Instructions to follow. List every percentage given in the passage on First Empire's funding sources, in order of appearance, and state what each one refers to.

Text passage.
——
Funding provided by core deposits totaled 65% of average earning assets in
1997, compared with 66% in 1996 and 67% in 1995. An analysis of changes in
the components of core deposits is presented in the accompanying table 7.

The Company also obtains funding through domestic time deposits of $100,000
or more, deposits originated through the Company's offshore branch office, and
brokered certificates of deposit. Domestic time deposits over $100,000,
excluding brokered certificates of deposit, averaged $1.0 billion in 1997,
compared with $892 million in 1996 and $625 million in 1995. Offshore deposits,
comprised primarily of accounts with balances of $100,000 or more, averaged $230
million in 1997, compared with $239 million and $133 million in 1996 and 1995,
respectively. Brokered deposits averaged $1.4 billion in 1997, $1.1 billion in
1996 and $874 million in 1995, and totaled $1.4 billion at December 31, 1997.
Brokered deposits are used as an alternative to short-term borrowings to
lengthen the average maturity of interest-bearing liabilities. The
weighted-average remaining term to maturity of brokered deposits at December 31,
1997 was 2.5 years. However, certain of the deposits have provisions that allow
early redemption. Additional amounts of brokered deposits may be solicited in
the future depending on market conditions and the cost of funds available from
alternative sources at the time.

In addition to deposits, the Company uses short-term borrowings from banks,
securities dealers, the Federal Home Loan Bank of New York ("FHLB") and others
as sources of funding. Short-term borrowings averaged $853 million in 1997, $1.1
billion in 1996 and $1.4 billion in 1995. In general, short-term borrowings have
been used to fund the Company's discretionary investments in money-market assets
and investment securities, and, if necessary, to replace deposit outflows. Also
providing funding in 1997 were two separate issuances of trust preferred
securities totaling $250 million. In January 1997, First Empire completed an
offering of trust preferred securities that raised $150 million of capital. The
30-year offering of 8.234% fixed-rate cumulative trust preferred securities was
sold through First Empire Capital Trust I. First Empire completed another
offering of trust preferred securities in June 1997 raising $100 million of
capital. This 30-year offering of 8.277% fixed-rate cumulative trust preferred
securities was sold through First Empire Capital Trust II. The preferred
securities provide investors with call protection for ten years. The trusts were
formed solely to issue the trust preferred securities and advance proceeds to
First Empire by purchasing First Empire's junior subordinated debt. The proceeds
of the trust preferred securities qualify as Tier 1 or core capital for First
Empire under the Federal Reserve Board's risk-based capital guidelines. Payments
on the junior subordinated debt of First Empire, which are in turn passed
through the trusts to the holders of the preferred securities, will be serviced
through existing liquidity and cash flow sources of First Empire. Under current
tax law, First Empire will be permitted to deduct interest payments on the
junior subordinated debt in computing taxable income. Further information
regarding the trust preferred securities is provided in note 7 of Notes to
Financial Statements. These securities, along with $175 million of subordinated
capital notes issued in prior years by M&T Bank, of which $75 million mature in
2002 and $100 million mature in 2005, are included in long-term borrowings.
——
Given material.
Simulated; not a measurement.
{"formula": "CsAmNb2O7", "space_group": "Pmc2_1", "property": "relaxed structure and formation energy", "method": {"name": "r²SCAN", "program": "dft", "known_error": "On compounds of Pa to Cm in our tests, with or without rVV10, it missed over 50 measured formation enthalpies by 0.07 to 0.08 eV per atom and 147 volumes by 2.2% on average."}, "notes": ["DFT took every step of the relaxation. No distortion of lower symmetry was looked for, except any that an order of spins or orbitals brings, so the crystal may be unstable against one.", "The values with spin–orbit coupling rest on a further run, with no atom moved and the spins started along c. All the others leave it out. With Pa to Cm we haven't tested the coupling's effect on the formation energy against measurement, and it can differ much between functionals and between programs.", "The hull is built from a list of measured and predicted phases of these elements, in the same method. Most of those were relaxed by a learned potential and then loosely by DFT, which in a few left the potential's cell as it was.", "In our tests the cohesive energies of 22 transition metals missed by 0.4 eV per atom on average, and a compound carries its elements' errors in proportion.", "In our tests the cohesive energies of Th to Cm missed by up to 1 eV per atom.", "The density takes Am's mass number as 243.", "A label such as O1 counts that element's sites, in the structure's order.", "The formation energy is relative to bcc Cs, distorted double hcp Am (antiferromagnetic in r²SCAN, unlike the real metal), bcc Nb and O₂ molecules.", "Our list of phases has no other structure of this formula, so none was compared.", "Nearly all the compounds of Am from which the hull is built are copies of like elements' compounds, so a missing competing phase is likelier than usual.", "A partly filled 5f shell has several states in r²SCAN, and a calculation can end in one that is up to 0.1 eV per atom above the lowest, with another gap and another ranking of the magnetic orders. In our tests against measurement, r²SCAN bound trivalent americium too weakly, by about 0.8 eV for each Am atom, and tetravalent by 0.4. So it can make americium divalent where it really isn't.", "The moments on americium are the spins alone, without the orbital moment. In trivalent americium, the usual kind, the orbital moment cancels the spin, so americium may really have no moment.", "Americium has no stable isotope, so this crystal is radioactive.", "r²SCAN can choose the wrong magnetic order, or give one to a crystal that really has none."], "caution": "Some of these results are doubtful; see the notes after them.", "structure": {"cell": {"a": 11.345, "b": 5.426, "c": 5.457}, "sites": [["Cs", "2a", 0, 0.2391, 0], ["Am", "2b", 0.5, 0.2451, 0.0222], ["Nb", "4c", 0.2985, 0.2495, 0.4881], ["O", "2b", 0.5, 0.1778, 0.4602], ["O", "4c", 0.1445, 0.2936, 0.4963], ["O", "4c", 0.312, 0.058, 0.1698], ["O", "4c", 0.3536, 0.4614, 0.7645]], "relaxed_in": "r²SCAN", "before_relaxation": {"source": "a guess, made by putting other elements into another crystal's structure, with its cell estimated from like compounds, by learned potentials and a fit to DFT's volumes", "space_group": "Pmc2_1", "cell": {"a": 11.288, "b": 5.432, "c": 5.475}, "sites": [["Cs", "2a", 0, 0.2393, 0], ["Am", "2b", 0.5, 0.2496, 0.0332], ["Nb", "4c", 0.2997, 0.2489, 0.4929], ["O", "2b", 0.5, 0.1708, 0.4581], ["O", "4c", 0.145, 0.3016, 0.4989], ["O", "4c", 0.3095, 0.0537, 0.1777], ["O", "4c", 0.3581, 0.4661, 0.762]]}}, "values": {"formation_energy_eV_per_atom": -2.963, "energy_above_hull_meV_per_atom": 15, "cohesive_energy_eV_per_atom": 6.21, "band_gap_eV": 0.55, "gap_is_direct": false, "least_direct_gap_eV": 0.73, "density_g_per_cm3": 6.66, "volume_Å3_per_atom": 15.27, "magnetic_order": "ferromagnetic", "kind_of_order_is_decided_in_this_method": false, "net_moment_μB_per_formula_unit": 6.0, "formation_energy_with_spin_orbit_eV_per_atom": -2.976, "band_gap_with_spin_orbit_eV": 0.47, "dimensions_of_bonding": 3, "is_polar": true, "nearest_neighbours_Å": {"Nb–O": 1.76, "Am–O": 2.32, "Cs–O": 3.02}, "neighbours": {"Cs": "10 O (8 at 3.02 to 3.32 and 2 at 3.79 Å) and 2 Cs at 3.77 Å [4 more O at 4.29 to 4.38 Å]", "Am": "10 O (8 at 2.32 to 2.65 and 2 at 3.09 to 3.15 Å) [2 more O at 3.31 Å]", "Nb": "6 O at 1.76 to 2.32 Å [NbO₆ octahedron, uneven bonds, angles 78 to 102°]", "O1": "4 Am (2 at 2.32 to 2.42 and 2 at 3.09 to 3.15 Å) and 2 Nb at 2.32 Å", "O2": "1 Nb at 1.76 Å and 4 Cs at 3.02 to 3.32 Å", "O3": "2 Nb at 1.95 and 2.03 Å (150° apart), 1 Am at 2.50 Å and 1 Cs at 3.79 Å", "O4": "2 Nb at 2.00 and 2.08 Å (141° apart) and 2 Am at 2.47 and 2.65 Å"}, "shortest_distances_of_other_pairs_Å": {"Am–Nb": 3.42, "Am–Am": 3.81, "Nb–Nb": 3.84}, "lowest_mixture_of_other_formulas": [{"formula": "AmNbO4", "space_group": "C2/c", "share_of_atoms": 0.545, "formation_energy_eV_per_atom": -3.183, "structure_is_by_analogy": true}, {"formula": "CsNbO3", "space_group": "P2_1/c", "share_of_atoms": 0.455, "formation_energy_eV_per_atom": -2.732, "structure_is_from": "the Materials Project"}], "energy_above_that_mixture_meV_per_atom": 15}, "notes_on_the_results": {"notes": ["Through its 10 O, Am shares faces with 2 Am and 4 Nb, edges with 2 Am and 4 Nb, and corners with 4 Am. Through its 6 O, Nb shares faces with 2 Am, edges with 2 Am, and corners with 5 Nb (Nb–O–Nb 141 to 159°). That count leaves out Cs.", "The relaxed crystal is itself among the listed phases, one built by analogy with a form of CsNdNb₂O₇.", "The magnetic order is undecided, since the lowest states are too close to rank with confidence.", "The band gap is indirect, from the zone-boundary point k = (0.5, 0, 0) to the zone-boundary point k = (0, 0.5, 0.5). Both edges of the gap belong to the majority spin. The least direct gap within one spin lies at a point near k = (0.04, 0.17, 0.1). r²SCAN puts the filled 5f levels of americium too high and the empty ones too low, so the real gap may be much wider than r²SCAN's, as it was by 1.5 to 2 eV in our tests of three dioxides. Here k is in the reciprocal axes of the conventional cell.", "Spin–orbit coupling changes the gap by at most a third, and on average narrows the direct gaps by under a third of the least one, so the bands are taken not to be inverted by it."]}, "run_times": {"relaxation_and_ground_state": ["r²SCAN single point (22 atoms, 36 k-points, spin-polarised): 2.5 min on 4 vCPUs (Intel Xeon).", "r²SCAN single point, 15 runs (spin-polarised): from 37 s (22 atoms, 64 k-points, light settings) to 3.2 min (44 atoms, 32 k-points, light settings) on 16 vCPUs, summing to 21 min.", "r²SCAN relaxation (22 atoms, 64 k-points, spin-polarised, 11 steps): 4.7 min on 16 vCPUs (Intel Xeon).", "r²SCAN single point with band energies, 3 runs (22 atoms, spin-polarised): from 84 s (48 k-points, bands at 18 k-points) to 2.8 min (128 k-points, bands at 33 k-points) on 16 vCPUs (Intel Xeon), summing to 6.9 min.", "r²SCAN+SOC single point with band energies, 2 runs (22 atoms, 48 k-points): 6.6 min (bands at 18 k-points) and 30 min (with a search for the band edges over many further k-points) on 16 vCPUs (Intel Xeon).", "Together these used 18 vCPU-hours."]}}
——
Solution to this task.
- 65%: share of average earning assets funded by core deposits in 1997
- 66%: the same share in 1996
- 67%: the same share in 1995
- 8.234%: fixed rate of the 30-year trust preferred securities sold through First Empire Capital Trust I
- 8.277%: fixed rate of the 30-year trust preferred securities sold through First Empire Capital Trust II